## Work request
Search the records for the string "uniaxial", and show each line where it appears.

## Collected data

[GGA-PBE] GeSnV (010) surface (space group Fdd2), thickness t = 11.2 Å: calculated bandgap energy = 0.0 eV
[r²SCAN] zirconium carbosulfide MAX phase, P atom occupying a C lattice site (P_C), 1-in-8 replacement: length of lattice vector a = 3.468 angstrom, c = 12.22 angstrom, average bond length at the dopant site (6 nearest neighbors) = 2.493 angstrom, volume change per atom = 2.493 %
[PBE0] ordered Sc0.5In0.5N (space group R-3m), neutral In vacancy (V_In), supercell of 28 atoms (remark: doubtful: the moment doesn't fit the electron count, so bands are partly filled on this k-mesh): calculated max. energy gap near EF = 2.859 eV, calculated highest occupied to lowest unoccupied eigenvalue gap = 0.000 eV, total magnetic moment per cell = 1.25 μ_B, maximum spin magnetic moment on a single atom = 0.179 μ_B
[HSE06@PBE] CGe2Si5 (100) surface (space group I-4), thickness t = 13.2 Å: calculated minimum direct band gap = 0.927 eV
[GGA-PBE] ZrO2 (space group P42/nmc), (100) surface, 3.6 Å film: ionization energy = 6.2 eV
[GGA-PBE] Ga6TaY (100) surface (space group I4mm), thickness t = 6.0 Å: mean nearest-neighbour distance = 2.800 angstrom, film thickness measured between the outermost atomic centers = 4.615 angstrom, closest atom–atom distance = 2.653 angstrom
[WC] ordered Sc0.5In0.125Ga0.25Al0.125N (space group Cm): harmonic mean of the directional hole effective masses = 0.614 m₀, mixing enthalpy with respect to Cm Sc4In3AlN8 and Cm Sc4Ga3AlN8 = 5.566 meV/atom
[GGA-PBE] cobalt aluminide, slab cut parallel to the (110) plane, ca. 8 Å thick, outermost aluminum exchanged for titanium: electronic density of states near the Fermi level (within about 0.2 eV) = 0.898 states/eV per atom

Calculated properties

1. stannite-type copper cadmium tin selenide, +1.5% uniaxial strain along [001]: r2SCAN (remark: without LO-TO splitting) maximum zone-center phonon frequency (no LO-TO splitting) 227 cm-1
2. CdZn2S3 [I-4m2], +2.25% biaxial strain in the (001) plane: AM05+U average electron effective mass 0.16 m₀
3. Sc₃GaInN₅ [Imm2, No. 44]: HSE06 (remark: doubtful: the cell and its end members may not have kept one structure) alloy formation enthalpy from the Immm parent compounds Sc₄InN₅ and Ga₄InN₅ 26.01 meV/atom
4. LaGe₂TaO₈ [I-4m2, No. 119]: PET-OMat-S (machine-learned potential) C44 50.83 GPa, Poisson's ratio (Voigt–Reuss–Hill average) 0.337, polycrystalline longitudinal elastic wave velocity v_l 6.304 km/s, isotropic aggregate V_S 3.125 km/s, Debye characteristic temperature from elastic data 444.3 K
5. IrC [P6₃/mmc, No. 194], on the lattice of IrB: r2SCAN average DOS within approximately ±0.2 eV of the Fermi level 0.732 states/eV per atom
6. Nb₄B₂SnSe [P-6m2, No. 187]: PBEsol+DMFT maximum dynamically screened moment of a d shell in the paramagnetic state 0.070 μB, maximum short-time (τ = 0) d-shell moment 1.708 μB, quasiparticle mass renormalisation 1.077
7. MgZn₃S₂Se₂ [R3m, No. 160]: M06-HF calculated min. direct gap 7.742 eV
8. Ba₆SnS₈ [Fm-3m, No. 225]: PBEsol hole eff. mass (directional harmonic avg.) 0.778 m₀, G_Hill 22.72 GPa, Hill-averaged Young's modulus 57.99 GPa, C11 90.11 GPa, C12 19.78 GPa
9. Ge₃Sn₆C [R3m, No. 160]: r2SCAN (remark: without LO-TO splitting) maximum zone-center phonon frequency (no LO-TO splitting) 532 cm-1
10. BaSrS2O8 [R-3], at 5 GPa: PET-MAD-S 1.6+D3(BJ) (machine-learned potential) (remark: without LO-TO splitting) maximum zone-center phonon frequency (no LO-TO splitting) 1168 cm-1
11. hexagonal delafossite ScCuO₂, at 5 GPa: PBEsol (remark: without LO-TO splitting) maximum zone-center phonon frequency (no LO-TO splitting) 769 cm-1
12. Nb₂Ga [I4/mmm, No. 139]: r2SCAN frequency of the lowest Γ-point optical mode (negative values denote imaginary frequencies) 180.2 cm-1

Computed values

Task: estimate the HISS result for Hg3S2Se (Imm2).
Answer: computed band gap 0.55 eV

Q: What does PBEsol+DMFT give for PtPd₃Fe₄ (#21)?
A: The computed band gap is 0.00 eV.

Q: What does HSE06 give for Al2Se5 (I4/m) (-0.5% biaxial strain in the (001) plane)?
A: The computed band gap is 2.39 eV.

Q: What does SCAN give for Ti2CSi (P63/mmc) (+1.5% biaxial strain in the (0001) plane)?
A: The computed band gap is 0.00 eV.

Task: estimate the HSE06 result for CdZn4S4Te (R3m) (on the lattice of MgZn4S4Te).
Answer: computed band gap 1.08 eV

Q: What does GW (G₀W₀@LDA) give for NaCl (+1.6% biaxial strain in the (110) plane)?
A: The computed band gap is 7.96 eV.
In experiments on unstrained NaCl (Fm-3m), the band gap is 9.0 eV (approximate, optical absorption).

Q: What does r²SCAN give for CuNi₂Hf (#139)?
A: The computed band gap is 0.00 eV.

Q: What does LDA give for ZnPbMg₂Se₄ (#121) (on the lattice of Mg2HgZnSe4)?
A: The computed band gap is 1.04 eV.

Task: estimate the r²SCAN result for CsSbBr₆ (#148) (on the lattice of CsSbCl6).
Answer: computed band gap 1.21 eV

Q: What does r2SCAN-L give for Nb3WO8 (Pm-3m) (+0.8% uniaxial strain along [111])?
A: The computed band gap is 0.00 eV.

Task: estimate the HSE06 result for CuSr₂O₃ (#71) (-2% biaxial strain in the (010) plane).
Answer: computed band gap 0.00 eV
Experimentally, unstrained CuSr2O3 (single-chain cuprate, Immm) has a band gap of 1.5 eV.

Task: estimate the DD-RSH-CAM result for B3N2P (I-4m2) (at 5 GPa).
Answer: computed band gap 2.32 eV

...

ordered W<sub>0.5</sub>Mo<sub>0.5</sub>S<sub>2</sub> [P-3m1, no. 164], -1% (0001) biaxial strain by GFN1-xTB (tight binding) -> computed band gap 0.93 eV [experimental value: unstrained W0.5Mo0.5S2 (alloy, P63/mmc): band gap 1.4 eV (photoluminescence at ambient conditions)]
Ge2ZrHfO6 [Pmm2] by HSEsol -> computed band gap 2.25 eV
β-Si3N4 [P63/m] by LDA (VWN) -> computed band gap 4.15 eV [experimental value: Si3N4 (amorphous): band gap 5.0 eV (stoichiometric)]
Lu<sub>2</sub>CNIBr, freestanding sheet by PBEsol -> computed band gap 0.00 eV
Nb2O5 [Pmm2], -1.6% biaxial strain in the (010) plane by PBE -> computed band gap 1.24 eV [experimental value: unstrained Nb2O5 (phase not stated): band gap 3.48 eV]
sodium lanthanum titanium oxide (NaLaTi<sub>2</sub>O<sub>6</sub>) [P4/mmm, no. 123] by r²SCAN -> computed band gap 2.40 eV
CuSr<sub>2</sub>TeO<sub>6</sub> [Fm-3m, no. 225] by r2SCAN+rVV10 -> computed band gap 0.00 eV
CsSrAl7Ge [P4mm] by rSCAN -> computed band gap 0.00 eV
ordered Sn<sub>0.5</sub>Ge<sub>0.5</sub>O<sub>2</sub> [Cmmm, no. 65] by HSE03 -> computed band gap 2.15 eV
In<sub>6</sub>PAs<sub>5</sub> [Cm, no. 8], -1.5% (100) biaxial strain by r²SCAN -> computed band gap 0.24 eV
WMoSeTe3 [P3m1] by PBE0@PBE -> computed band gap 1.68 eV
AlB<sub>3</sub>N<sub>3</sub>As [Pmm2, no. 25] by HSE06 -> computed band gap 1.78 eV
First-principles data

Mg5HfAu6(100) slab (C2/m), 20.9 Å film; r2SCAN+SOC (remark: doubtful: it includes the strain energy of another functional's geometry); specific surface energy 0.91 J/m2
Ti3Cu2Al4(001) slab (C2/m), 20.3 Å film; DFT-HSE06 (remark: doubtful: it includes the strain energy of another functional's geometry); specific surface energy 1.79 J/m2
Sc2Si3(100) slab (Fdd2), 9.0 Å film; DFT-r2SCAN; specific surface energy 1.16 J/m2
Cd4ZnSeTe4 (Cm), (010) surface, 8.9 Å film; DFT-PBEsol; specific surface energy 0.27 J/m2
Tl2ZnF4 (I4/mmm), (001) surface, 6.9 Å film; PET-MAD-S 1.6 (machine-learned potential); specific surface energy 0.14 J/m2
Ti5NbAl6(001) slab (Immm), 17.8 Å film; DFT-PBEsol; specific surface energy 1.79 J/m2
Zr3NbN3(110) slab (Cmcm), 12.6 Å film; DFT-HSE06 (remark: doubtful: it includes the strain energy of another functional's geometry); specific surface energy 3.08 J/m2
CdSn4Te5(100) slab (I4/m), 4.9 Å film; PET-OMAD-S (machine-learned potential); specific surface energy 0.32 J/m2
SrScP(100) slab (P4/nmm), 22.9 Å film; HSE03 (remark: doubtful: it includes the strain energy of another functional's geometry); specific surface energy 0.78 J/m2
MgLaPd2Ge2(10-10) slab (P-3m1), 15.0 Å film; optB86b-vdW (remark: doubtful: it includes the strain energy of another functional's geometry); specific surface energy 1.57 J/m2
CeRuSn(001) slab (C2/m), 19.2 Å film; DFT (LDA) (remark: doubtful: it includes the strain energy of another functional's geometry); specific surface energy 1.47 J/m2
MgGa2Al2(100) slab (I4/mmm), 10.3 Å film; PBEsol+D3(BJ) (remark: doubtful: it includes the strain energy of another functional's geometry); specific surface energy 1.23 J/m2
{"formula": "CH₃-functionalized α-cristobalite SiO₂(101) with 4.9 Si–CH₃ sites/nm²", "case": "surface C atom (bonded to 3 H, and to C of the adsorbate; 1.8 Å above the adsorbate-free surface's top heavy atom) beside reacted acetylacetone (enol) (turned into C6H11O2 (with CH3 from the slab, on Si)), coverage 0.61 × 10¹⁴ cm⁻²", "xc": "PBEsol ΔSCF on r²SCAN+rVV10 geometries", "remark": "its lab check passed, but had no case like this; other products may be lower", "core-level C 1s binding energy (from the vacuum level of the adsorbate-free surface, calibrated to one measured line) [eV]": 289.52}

## Reply
1. stannite-type copper cadmium tin selenide, +1.5% uniaxial strain along [001]: r2SCAN (remark: without LO-TO splitting) maximum zone-center phonon frequency (no LO-TO splitting) 227 cm-1
Q: What does r2SCAN-L give for Nb3WO8 (Pm-3m) (+0.8% uniaxial strain along [111])?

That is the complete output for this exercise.